__The task__
List the content types that, according to the key requirements in the text on arXiv's announcement subsystem, are supported; include only those given by name.

__Given passage__
Announcement Subsystem ¶

One of the core functions that arXiv provides is long-term high-fidelity storage of e-print announcements and attendant metadata. Ensuring the integrity of that service is vital to maintaining trust within the scientific communities that arXiv serves.

Contents

Key Requirements ¶

Permanent long-term preservation and availability of arXiv e-prints, including original submission source files, rendered PDFs, core metadata, and change history;
Integrity-monitoring functionality, including fixity checksums;
High availability, horizontal scaling of read access;
Must issue and resolve permanent URIs.
Supports a wide range of content types, including text, binary, data, video, image, PDF, and other formats.
High level of redundancy, including full “off site” backups and long-term archiving.

Context ¶

Transitions announcement-ready papers from the submission system to permanent canonical repository.
Generates and disseminates arXiv IDs.
Generates event notifications about new announcements, for use by other agents/services (e.g. to update search index, generate email announcements).
Provides core metadata and content for use by other services (e.g. search, browse, overlap detection).

Canonical record ¶

The arXiv canonical record is comprised of all of the announcement events and e-print versions in the arXiv corpus, including their metadata, source content, and canonical renderings.

This section describes the concepts, structure, and maintenance of the canonical record.

Goals ¶

The canonical record is the primary source of truth for e-prints announced on the arXiv platform, and is comprised of both e-print metadata and content including original submission content and derived PDFs.

Content is organized so that it can be easily determined what papers were announced or altered on a given day.
At announcement time, the Announcement agent deposits new metadata records, source files, and PDFs in the core repository. Changes to this content can only occur through the announcement system.
The underlying storage technology must prioritize long-term durability. Availability and response latency characteristics are less important, so long as the daily announcement cycle is not significantly delayed (including deposit of new metadata and updates to secondary data stores). Since announcement is handled by a single process (and we do not expect that to change), write performance is much less important than read performance.
The content of the canonical record is verifiable. A checksum is stored for each object that is deposited in the repository that can later be used to monitor content integrity.
It must be easy to backup, replicate, mirror, and share the arXiv canonical record. This means that the system should have minimal dependencies (e.g. not require obscure software to parse metadata records, not require access to other data sources to interpret), and be conceptually as simple as possible. The metadata record should be both human readable and readily parsed for computational purposes.

__Dataset extract__
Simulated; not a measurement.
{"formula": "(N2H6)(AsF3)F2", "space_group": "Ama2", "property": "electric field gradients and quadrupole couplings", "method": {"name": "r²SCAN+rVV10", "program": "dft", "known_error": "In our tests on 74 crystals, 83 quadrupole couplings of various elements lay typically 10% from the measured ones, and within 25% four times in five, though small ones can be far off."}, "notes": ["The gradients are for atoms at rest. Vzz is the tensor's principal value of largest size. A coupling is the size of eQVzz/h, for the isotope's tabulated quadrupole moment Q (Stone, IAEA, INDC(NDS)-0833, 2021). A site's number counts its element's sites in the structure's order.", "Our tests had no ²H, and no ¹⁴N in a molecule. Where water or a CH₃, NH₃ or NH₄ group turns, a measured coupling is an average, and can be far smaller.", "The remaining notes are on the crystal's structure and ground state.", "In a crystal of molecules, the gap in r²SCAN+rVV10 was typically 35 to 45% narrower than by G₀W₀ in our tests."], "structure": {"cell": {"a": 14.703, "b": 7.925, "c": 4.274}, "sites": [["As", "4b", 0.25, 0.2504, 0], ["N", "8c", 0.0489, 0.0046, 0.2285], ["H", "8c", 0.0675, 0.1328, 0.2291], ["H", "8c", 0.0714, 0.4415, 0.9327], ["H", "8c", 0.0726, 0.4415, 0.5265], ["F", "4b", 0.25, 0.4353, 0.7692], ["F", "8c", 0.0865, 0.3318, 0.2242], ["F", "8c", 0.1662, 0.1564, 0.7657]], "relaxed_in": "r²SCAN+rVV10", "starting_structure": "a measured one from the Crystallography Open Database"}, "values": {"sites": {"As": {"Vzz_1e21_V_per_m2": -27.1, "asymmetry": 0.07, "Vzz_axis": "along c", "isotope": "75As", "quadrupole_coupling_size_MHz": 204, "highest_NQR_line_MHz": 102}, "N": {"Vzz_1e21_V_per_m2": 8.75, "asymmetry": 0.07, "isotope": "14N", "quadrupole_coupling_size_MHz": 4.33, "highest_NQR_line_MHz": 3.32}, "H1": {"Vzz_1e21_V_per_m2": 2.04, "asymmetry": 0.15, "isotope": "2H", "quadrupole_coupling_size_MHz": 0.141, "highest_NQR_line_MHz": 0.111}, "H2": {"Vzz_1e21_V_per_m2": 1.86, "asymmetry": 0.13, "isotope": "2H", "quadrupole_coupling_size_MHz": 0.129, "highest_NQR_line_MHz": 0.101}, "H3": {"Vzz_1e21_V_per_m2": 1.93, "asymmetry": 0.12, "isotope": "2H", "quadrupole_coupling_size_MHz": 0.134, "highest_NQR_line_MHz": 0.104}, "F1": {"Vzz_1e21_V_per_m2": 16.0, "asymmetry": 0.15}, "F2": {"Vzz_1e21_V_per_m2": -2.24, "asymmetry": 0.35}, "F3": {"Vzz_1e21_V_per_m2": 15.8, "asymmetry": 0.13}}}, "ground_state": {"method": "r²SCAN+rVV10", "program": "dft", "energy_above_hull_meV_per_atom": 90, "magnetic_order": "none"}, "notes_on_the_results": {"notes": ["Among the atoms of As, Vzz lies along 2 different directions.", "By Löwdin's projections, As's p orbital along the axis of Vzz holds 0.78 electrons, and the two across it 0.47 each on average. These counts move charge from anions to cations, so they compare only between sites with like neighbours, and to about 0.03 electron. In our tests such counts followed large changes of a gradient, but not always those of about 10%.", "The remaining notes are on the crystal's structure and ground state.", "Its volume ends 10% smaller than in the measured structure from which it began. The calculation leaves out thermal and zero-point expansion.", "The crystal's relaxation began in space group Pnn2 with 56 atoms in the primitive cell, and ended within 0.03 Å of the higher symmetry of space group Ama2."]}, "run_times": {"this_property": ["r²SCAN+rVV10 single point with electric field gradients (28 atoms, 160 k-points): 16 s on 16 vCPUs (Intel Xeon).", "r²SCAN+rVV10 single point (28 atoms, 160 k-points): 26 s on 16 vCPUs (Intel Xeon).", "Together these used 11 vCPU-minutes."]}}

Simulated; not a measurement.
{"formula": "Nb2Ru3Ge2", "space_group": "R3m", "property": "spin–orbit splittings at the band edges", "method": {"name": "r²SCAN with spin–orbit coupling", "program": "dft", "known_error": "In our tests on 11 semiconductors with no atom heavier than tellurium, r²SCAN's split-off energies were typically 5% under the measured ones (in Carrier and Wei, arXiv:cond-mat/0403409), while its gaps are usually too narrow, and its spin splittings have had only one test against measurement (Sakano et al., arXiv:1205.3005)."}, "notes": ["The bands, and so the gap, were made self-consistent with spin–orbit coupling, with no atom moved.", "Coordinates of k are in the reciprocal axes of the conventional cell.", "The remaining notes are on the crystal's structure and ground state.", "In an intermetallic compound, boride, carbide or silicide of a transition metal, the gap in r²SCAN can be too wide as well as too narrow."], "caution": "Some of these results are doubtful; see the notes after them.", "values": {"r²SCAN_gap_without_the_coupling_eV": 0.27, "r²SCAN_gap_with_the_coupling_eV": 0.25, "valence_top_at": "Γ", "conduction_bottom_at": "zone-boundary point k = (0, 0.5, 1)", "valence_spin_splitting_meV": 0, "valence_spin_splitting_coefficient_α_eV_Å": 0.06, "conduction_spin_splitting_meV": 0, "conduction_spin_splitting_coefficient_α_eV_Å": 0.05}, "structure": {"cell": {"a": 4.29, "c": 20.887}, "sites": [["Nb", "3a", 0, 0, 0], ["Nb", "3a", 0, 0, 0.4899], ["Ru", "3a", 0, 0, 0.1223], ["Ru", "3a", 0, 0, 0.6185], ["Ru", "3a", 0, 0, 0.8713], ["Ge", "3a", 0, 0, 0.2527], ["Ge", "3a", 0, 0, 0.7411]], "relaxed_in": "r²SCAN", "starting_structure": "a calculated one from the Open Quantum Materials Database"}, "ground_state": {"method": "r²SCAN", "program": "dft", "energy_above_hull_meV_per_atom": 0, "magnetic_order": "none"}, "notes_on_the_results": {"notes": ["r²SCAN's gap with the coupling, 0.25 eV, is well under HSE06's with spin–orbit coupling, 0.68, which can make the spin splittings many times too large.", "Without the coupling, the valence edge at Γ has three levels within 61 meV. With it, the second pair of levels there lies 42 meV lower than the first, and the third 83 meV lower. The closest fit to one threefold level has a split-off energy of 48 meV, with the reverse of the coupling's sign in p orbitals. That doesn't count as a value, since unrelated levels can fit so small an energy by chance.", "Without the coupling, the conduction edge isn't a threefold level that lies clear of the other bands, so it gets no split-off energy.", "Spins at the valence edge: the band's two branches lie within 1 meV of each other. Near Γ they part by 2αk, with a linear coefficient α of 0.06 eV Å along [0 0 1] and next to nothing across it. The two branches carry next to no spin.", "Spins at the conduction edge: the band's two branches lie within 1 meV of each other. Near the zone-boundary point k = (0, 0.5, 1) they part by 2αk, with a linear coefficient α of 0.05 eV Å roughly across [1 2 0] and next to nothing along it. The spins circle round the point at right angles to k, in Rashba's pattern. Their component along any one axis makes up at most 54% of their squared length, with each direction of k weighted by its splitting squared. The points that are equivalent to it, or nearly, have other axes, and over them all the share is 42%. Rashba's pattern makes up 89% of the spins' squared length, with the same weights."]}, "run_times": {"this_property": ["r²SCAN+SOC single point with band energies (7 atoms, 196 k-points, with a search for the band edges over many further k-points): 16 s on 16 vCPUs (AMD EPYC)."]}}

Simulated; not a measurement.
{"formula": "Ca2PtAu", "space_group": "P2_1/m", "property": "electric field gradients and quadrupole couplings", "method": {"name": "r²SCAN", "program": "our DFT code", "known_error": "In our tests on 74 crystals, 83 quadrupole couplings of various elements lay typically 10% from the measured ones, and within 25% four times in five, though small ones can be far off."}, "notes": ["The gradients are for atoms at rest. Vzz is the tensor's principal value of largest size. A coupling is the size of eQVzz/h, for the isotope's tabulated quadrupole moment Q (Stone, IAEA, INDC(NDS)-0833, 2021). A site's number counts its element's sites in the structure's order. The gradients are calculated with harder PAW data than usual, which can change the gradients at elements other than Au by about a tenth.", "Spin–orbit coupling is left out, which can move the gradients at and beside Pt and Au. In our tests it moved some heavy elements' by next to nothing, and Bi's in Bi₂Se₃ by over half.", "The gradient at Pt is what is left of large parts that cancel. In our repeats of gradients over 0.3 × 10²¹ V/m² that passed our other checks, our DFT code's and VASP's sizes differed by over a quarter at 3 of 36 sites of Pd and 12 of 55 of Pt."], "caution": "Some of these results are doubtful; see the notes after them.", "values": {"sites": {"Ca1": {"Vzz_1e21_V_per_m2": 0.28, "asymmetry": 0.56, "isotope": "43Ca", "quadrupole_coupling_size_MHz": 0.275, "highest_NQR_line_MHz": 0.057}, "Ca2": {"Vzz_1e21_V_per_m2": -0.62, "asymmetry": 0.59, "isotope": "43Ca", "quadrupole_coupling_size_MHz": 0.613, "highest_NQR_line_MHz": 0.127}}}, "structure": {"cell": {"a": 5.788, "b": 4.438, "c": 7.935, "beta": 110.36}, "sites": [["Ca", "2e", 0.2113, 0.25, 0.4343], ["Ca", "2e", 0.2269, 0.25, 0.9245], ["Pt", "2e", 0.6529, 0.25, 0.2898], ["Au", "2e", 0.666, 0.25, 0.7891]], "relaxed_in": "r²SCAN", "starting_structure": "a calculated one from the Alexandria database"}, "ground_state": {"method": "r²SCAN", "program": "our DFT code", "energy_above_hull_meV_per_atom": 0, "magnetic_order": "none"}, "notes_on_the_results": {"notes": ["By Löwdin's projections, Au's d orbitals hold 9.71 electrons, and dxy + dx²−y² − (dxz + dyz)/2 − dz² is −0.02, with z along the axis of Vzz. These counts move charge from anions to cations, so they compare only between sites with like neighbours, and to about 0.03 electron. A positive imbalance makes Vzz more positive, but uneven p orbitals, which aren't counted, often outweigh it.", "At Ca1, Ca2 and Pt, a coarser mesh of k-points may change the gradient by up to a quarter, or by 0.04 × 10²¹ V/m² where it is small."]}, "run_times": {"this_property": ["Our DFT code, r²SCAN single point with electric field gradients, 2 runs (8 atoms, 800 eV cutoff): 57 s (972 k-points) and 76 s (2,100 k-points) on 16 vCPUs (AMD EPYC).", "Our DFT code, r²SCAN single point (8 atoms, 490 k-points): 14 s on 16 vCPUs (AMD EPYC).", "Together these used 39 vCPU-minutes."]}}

__Task solution__
- text
- binary
- data
- video
- image
- PDF